We sat in the sun and had a few pinchos. I loaded my plate with octopus, ham and goat’s cheese and sardines on bread. I washed it all down with a refreshing beer and commented for about the 100th time on the good weather and beautiful scenery.

Pinchos

The plan was to have a quick pincho and then do the last six kilometres to Zarautz but we noticed a stage was being setup and got the scent of a party. A friendly barman informed us that the local festival, San Thomas, was starting that night. How fortuitous. With a giddy sense of naughtiness we abandoned the Camino and made our way to the tourist office in high spirits.

Our bubble was soon burst – the albergues (pilgrim accommodation) were all closed in December and the hotels in town were booked up. Also, darkness was closing so going by foot to the next town was no longer an option. Well, for us, it wasn’t but it didn’t hold back the springy young Austrian backpacker we encountered. With a clipped manner of speaking and rapid fire questions he bamboozled the tourist information lady. It was as if he was a shrewd detective with an abrupt line of inquiry and she was a murder suspect trying, but failing, to withhold information.

‘Is there or is there not a campsite on the edge of the next town?’

‘Yes but…’

‘Is it, or is it not open?’

‘Yes but it is dark.’

‘That is of no consequence,’ he scoffed, banging the counter before speeding out the door.

You know the type – surviving on 50c a day and eating nothing but broccoli. Our penny-pinching schemes were hastily abandoned when a local hotelier happened to walk into the Tourist Information Office and reveal she had one room left.

Later that night, our bellies full of platos combinados and are bodies relaxed after a good day’s workout we strolled through the streets amongst the hordes of revellers.

In the square the mayor made a speech from the balcony of the town hall and raised the local flag. With that the festival swung into action. A choir sang, traditional dancers danced and men with giant heads and brooms chased giddy children. Swarms of people thronged the narrow streets of the old town, chatter and laughter filling the air.

As the night bore on the scene changed from ‘Quaint Fishing Village Festivities’ to ‘Get Fucked-up With the Boys!’ While waiting for a taxi to deliver us from the madness, we noticed a bunch of lads on board the beautiful blue trawler pissing and snorting cocaine.

The next morning the sun was up, the litter cleared and the town’s beauty restored. We had coffee and chocolate pancakes outside.
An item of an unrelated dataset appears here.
cubic Sr3Cu4Al4 (I-43m, cubic) was studied in r²SCAN, where its colour CIELAB (L*) equals 81, its colour CIELAB (a*) equals -2, its colour CIELAB (b*) equals 5 and its colour CIELAB (C*) equals 6. Ag3In3Ga8 (Immm) was studied in r²SCAN, where its width of hyperbolic range equals 0.00 eV and its mean interband ε2 from 800 to 2500 nm equals 92. tetragonal Ti3Fe4Zn (P4/mmm, tetragonal) was studied in r²SCAN (remark: metallic, and in good metals electrons carry most of the heat), where its bulk over shear modulus equals 2.14, its longitudinal sound speed equals 5.40 km/s, its transverse sound speed equals 2.90 km/s, its mean sound speed equals 3.23 km/s, its Debye temperature equals 405 K and its minimum lattice thermal conductivity equals 1.1 W/(m K). orthorhombic Pd14AuGe (Amm2, orthorhombic) was studied in r²SCAN, where its electrons per atom (filled shells, Pd 4d) equals 9.3, its band centre from the Fermi level (filled shells, Pd 4d) equals -2.50 eV, its electrons per atom (filled shells, Au 5d) equals 9.7, its band centre from the Fermi level (filled shells, Au 5d) equals -4.46 eV, its electrons per atom (filled shells, Ge 4s) equals 1.5 and its band centre from the Fermi level (filled shells, Ge 4s) equals -8.86 eV. Within r²SCAN, the Mössbauer signal from 119Sn nuclei in orthorhombic ScCoSn (Cmcm, orthorhombic) is found to have an isomer shift against CaSnO3 or SnO2 (Sn) of 1.63 mm/s, a quadrupole splitting (Sn) of -0.97 mm/s, a field gradient Vzz (Sn) of 10.3 ×10²¹ V/m² and a field gradient's asymmetry (Sn) of 0.91. TlLaTiS4 (P21/m) was studied in r2SCAN+rVV10, where its nearest neighbours (Ti–S) equals 2.24 Å, its nearest neighbours (La–S) equals 2.90 Å and its nearest neighbours (Tl–S) equals 3.17 Å. orthorhombic Rh2B (Fdd2, orthorhombic) was studied in r²SCAN, where its width of hyperbolic range equals 0.00 eV and its mean interband ε2 from 800 to 2500 nm equals 54. hexagonal SmRhSn (P-62m, hexagonal) was studied in r²SCAN, where its plasma frequency equals 3.22 eV, its rms Fermi velocity equals 3.18 ×10⁵ m/s, its resistivity times mean free path equals 17.9 ×10⁻¹⁶ Ω m², its lowest plasma frequency equals 2.73 eV, its highest plasma frequency equals 4.03 eV and its resistivity times mean free path along best axis equals 11.6 ×10⁻¹⁶ Ω m². tetragonal NbVB (I4/mmm, tetragonal) was studied in r²SCAN, where its resistivity times mean free path along worst axis equals 17.5 ×10⁻¹⁶ Ω m². Within r2SCAN+U+rVV10 shifted to the HSE06 gap, monoclinic CsNaMnBr4 (P2_1/m, monoclinic) is found to have a refractive index at long wavelengths of 1.73, an electronic permittivity of 2.99, a refractive index at 589 nm of 1.76, a birefringence at long wavelengths of 0.024, a birefringence at 589 nm of 0.025 and a Abbe number of 32. Within r²SCAN, monoclinic NaIrF6 (C2/m, monoclinic) is found to have a net moment of 0.0 μB per atom. Within r²SCAN, Sc4InBiN2 (P-6m2) is found to have a shear modulus of 64.4 GPa, a Young's modulus of 161 GPa, a Poisson ratio of 0.25, a density of 6.33 g/cm³, a hydrostatic bulk modulus of 108 GPa and a universal anisotropy index of 0.10. monoclinic Ce2Ni5B4 (C2/m, monoclinic) was studied in r²SCAN, where its nearest neighbours (B–B) equals 1.68 Å, its nearest neighbours (Ni–B) equals 2.02 Å and its nearest neighbours (Ce–B) equals 2.84 Å. Within HSE06, tetragonal La2BeGa2O7 (P-42_1m, tetragonal) is found to have a calculated band gap of 5.5 eV. Within r2SCAN+U, BiFeO3 (R-3) is found to have a calculated band gap of 2.3 eV. Within r²SCAN, hexagonal Sc4GaGeC2 (P-6m2, hexagonal) is found to have a colour CIELAB (L*) of 77, a colour CIELAB (a*) of 0.00, a colour CIELAB (b*) of 10 and a colour CIELAB (C*) of 10. Within r2SCAN+U, triclinic BaV3O8 (P-1, triclinic) is found to have an elastic constant (C44) of 37.4 GPa, an elastic constant (C55) of 41.3 GPa, an elastic constant (C66) of 51.8 GPa, an elastic constant (C14) of -24.3 GPa, an elastic constant (C15) of -6.6 GPa and an elastic constant (C16) of 0.1 GPa. orthorhombic La2Mg4CoIr (Amm2, orthorhombic) was studied in r²SCAN, where its nearest neighbours (Mg–Ir) equals 2.76 Å, its nearest neighbours (Mg–Co) equals 2.78 Å, its nearest neighbours (La–Co) equals 2.94 Å and its nearest neighbours (La–Ir) equals 2.99 Å. Within r²SCAN, orthorhombic PaNbO5 (P222_1, orthorhombic) is found to have an electrons per atom (filled shells, Pa 6d) of 1.5, a band centre from the valence band top (filled shells, Pa 6d) of -3.30 eV, an electrons per atom (filled shells, Pa 5f) of 1.4, a band centre from the valence band top (filled shells, Pa 5f) of -2.02 eV, an electrons per atom (filled shells, Nb 4d) of 2.5 and a band centre from the valence band top (filled shells, Nb 4d) of -3.40 eV. Within r²SCAN, orthorhombic Sr2Cu2O5 (Pbam, orthorhombic) is found to have a plasma frequency of 1.48 eV, a rms Fermi velocity of 2.18 ×10⁵ m/s, a resistivity times mean free path of 56.6 ×10⁻¹⁶ Ω m², a lowest plasma frequency of 0.81 eV, a highest plasma frequency of 2.18 eV and a resistivity times mean free path along best axis of 30.8 ×10⁻¹⁶ Ω m². trigonal Fr2LiCrF6 (P-3m1, trigonal) was studied in r2SCAN+U shifted to the HSE06 gap, where its refractive index at long wavelengths equals 1.54, its electronic permittivity equals 2.36, its refractive index at 589 nm equals 1.55, its birefringence at long wavelengths equals 0.011, its birefringence at 589 nm equals 0.012 and its Abbe number equals 81. Within r²SCAN, orthorhombic ScHfZr6 (Amm2, orthorhombic) (remark: metallic, and in good metals electrons carry most of the heat) is found to have a bulk over shear modulus of 1.93, a longitudinal sound speed of 4.76 km/s, a transverse sound speed of 2.64 km/s, a mean sound speed of 2.94 km/s, a Debye temperature of 306 K and a minimum lattice thermal conductivity of 0.68 W/(m K). hexagonal MgZrAu2Ga2 (P-6m2, hexagonal) was studied in r²SCAN, where its electrons per atom (filled shells, Ga 4p) equals 2.7 and its band centre from the Fermi level (filled shells, Ga 4p) equals -3.23 eV. Within r2SCAN+SOC, tetragonal HfZrGe2O8 (I-4m2, tetragonal) is found to have a r2SCAN gap with the coupling of 5.10 eV. tetragonal Th2ScNi2 (P4/mbm, tetragonal) was studied in r²SCAN, where its permittivity at 633 nm (ε1) equals -5.9 and its permittivity at 633 nm (ε2) equals 24. tetragonal ordered Mg0.5Zn0.5Pd (P4/mmm, tetragonal) was studied in r²SCAN, where its mean Bader charge (Mg) equals 1.60 e, its mean Bader charge (Pd) equals -0.93 e and its mean Bader charge (Zn) equals 0.26 e. Within r2SCAN+rVV10, triclinic C6H5AsN2S2 (P-1, triclinic) is found to have an elastic constant (C24) of 0.8 GPa, an elastic constant (C25) of -0.4 GPa, an elastic constant (C26) of 5.9 GPa, an elastic constant (C34) of 3.4 GPa, an elastic constant (C35) of -1.5 GPa and an elastic constant (C36) of -2.8 GPa. Within r2SCAN+rVV10, monoclinic Y6PtTe5 (C2/m, monoclinic) is found to have an electrons per atom (filled shells, Te 5p) of 4.6 and a band centre from the Fermi level (filled shells, Te 5p) of -4.03 eV. tetragonal FrNaF2 (P4/nmm, tetragonal) was studied in r2SCAN shifted to the HSE06 gap, where its refractive index at 589 nm (across c) equals 1.53 and its refractive index at 589 nm (along c) equals 1.54. Within r2SCAN+rVV10, C15H13ClO5 (P-1) is found to have a hole mass (at 19° from [10−1]) of 15 m_e. Within HSE06, orthorhombic La2ThS5 (Pnma, orthorhombic) is found to have a calculated least direct gap of 2.26 eV, a calculated band gap with spin-orbit coupling of 2.21 eV and a calculated least direct gap with spin-orbit coupling of 2.21 eV. Within HSE06, triclinic La3TaO7 (P-1, triclinic) is found to have a calculated least direct gap of 5.18 eV, a calculated band gap with spin-orbit coupling of 5.13 eV and a calculated least direct gap with spin-orbit coupling of 5.14 eV. In the lab, La3TaO7 (orthorhombic weberite, Cmcm) shows a band gap of 4.6 eV.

The church bells rang, the Trawlers looked untroubled and a warm December breeze tickled our arms.  The freaks were still in their beds. Awaiting them was a sore head and empty wallet accompanied by the realisation that it was all a con; they had boldly reached for the stars but landed in the gutter. For that brief taste of freedom, they would pay with a few days imprisoned in a private hell. Hold on wayward brothers; It shall pass.

That Sunday we walked from Orio to Zarautz. From Zaurautz we took the coastal road to Getaria where a playful sea drenched us with salty kisses. The plan was to make it to Deba but our progress was hampered by stopping every few moments with the lie ‘Just one last quick photo.’   We finished in Zumaia and took the train back to Bilbao as the sun bowed out behind a bank of clouds.

‘I know you are disappointed we didn’t make it to Deba but perhaps you might feel better knowing you have made a new friend,’ I said to Rachel.

She looked at me blankly.

‘Me,’ I clarified.

Despite her efforts her blank expression turned into a smile.